Below are some records; output all of them exactly as they read.

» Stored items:
Content starts

Relaxed structures: Si3C2Ge

In Si3C2Ge, one C atom in 10 was replaced by B or N. All runs used one cell of 30 atoms, in which the atoms and the lattice relaxed.

B substituting for C in Si3C2Ge (I-4m2), 1 in 10, relaxed in PBE:
30
Lattice="-6.5531 3.2923 0 3.2764 6.5843 0 1.6383 -4.9383 -7.5369" pbc="T T T"
Ge -3.287 -0.015 -7.524
Ge -0.001 -0.047 -7.526
Ge 3.277 0.047 -7.526
Ge 0.011 3.307 -7.524
Si -0.011 1.627 -5.88
Si -3.266 1.665 -5.88
Si 0 4.938 -5.851
Si 0.015 -1.664 -5.83
Si 3.261 1.664 -5.83
C -1.645 -1.628 -4.833
C 1.668 -1.643 -4.836
C -1.638 1.646 -4.835
C 1.609 1.643 -4.836
C -1.632 4.92 -4.833
Si -1.621 0.003 -3.774
Si 1.638 0 -3.778
Si -1.656 3.289 -3.774
Si 1.619 3.298 -3.767
Si -1.62 6.579 -3.767
C 0.01 0.048 -2.712
C -3.287 3.244 -2.712
C -0.037 3.31 -2.721
B -3.277 6.584 -2.667
C 0.036 6.567 -2.721
Si -3.284 1.609 -1.697
Si 0.008 1.683 -1.697
Si -3.281 4.867 -1.666
Si 0 4.938 -1.69
Si 3.281 5.01 -1.666
Ge -1.638 1.646 -0.004

N substituting for C in Si3C2Ge (I-4m2), 1 in 10, relaxed in PBE:
30
Lattice="-6.6609 3.152 0 3.3361 6.3159 0 1.6624 -4.7339 -7.5753" pbc="T T T"
Ge 3.33 -0.365 -7.569
Ge 0.002 0.367 -7.569
Si 0.006 -1.453 -5.958
Si 3.325 1.455 -5.958
Si -3.329 1.16 -5.761
Si 0 1.994 -5.761
Si 0.003 4.735 -5.574
C 1.631 -1.579 -4.878
C -1.665 1.577 -4.855
C 1.7 1.581 -4.878
C -1.572 -1.571 -4.827
C -1.757 4.725 -4.827
Si -1.639 0.006 -3.776
Si 1.666 0.001 -3.793
Si -1.69 3.148 -3.776
Si 1.629 3.156 -3.805
Si -1.622 6.315 -3.805
C -0.009 -0.02 -2.752
C -3.321 3.174 -2.752
N -3.327 6.311 -2.783
C -0.028 3.165 -2.729
C 0.035 6.305 -2.729
Si -3.304 1.589 -1.679
Si -0.025 1.566 -1.679
Si 3.267 4.698 -1.702
Si -3.26 4.772 -1.702
Si 0.003 4.735 -1.613
Ge -4.958 4.421 -0.171
Ge -1.696 8.201 -0.171
Ge -1.665 1.577 -0.01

Content ends

» Problem solution:
Relaxed structures: Si3C2Ge

In Si3C2Ge, one C atom in 10 was replaced by B or N. All runs used one cell of 30 atoms, in which the atoms and the lattice relaxed.

B substituting for C in Si3C2Ge (I-4m2), 1 in 10, relaxed in PBE:
30
Lattice="-6.5531 3.2923 0 3.2764 6.5843 0 1.6383 -4.9383 -7.5369" pbc="T T T"
Ge -3.287 -0.015 -7.524
Ge -0.001 -0.047 -7.526
Ge 3.277 0.047 -7.526
Ge 0.011 3.307 -7.524
Si -0.011 1.627 -5.88
Si -3.266 1.665 -5.88
Si 0 4.938 -5.851
Si 0.015 -1.664 -5.83
Si 3.261 1.664 -5.83
C -1.645 -1.628 -4.833
C 1.668 -1.643 -4.836
C -1.638 1.646 -4.835
C 1.609 1.643 -4.836
C -1.632 4.92 -4.833
Si -1.621 0.003 -3.774
Si 1.638 0 -3.778
Si -1.656 3.289 -3.774
Si 1.619 3.298 -3.767
Si -1.62 6.579 -3.767
C 0.01 0.048 -2.712
C -3.287 3.244 -2.712
C -0.037 3.31 -2.721
B -3.277 6.584 -2.667
C 0.036 6.567 -2.721
Si -3.284 1.609 -1.697
Si 0.008 1.683 -1.697
Si -3.281 4.867 -1.666
Si 0 4.938 -1.69
Si 3.281 5.01 -1.666
Ge -1.638 1.646 -0.004

N substituting for C in Si3C2Ge (I-4m2), 1 in 10, relaxed in PBE:
30
Lattice="-6.6609 3.152 0 3.3361 6.3159 0 1.6624 -4.7339 -7.5753" pbc="T T T"
Ge 3.33 -0.365 -7.569
Ge 0.002 0.367 -7.569
Si 0.006 -1.453 -5.958
Si 3.325 1.455 -5.958
Si -3.329 1.16 -5.761
Si 0 1.994 -5.761
Si 0.003 4.735 -5.574
C 1.631 -1.579 -4.878
C -1.665 1.577 -4.855
C 1.7 1.581 -4.878
C -1.572 -1.571 -4.827
C -1.757 4.725 -4.827
Si -1.639 0.006 -3.776
Si 1.666 0.001 -3.793
Si -1.69 3.148 -3.776
Si 1.629 3.156 -3.805
Si -1.622 6.315 -3.805
C -0.009 -0.02 -2.752
C -3.321 3.174 -2.752
N -3.327 6.311 -2.783
C -0.028 3.165 -2.729
C 0.035 6.305 -2.729
Si -3.304 1.589 -1.679
Si -0.025 1.566 -1.679
Si 3.267 4.698 -1.702
Si -3.26 4.772 -1.702
Si 0.003 4.735 -1.613
Ge -4.958 4.421 -0.171
Ge -1.696 8.201 -0.171
Ge -1.665 1.577 -0.01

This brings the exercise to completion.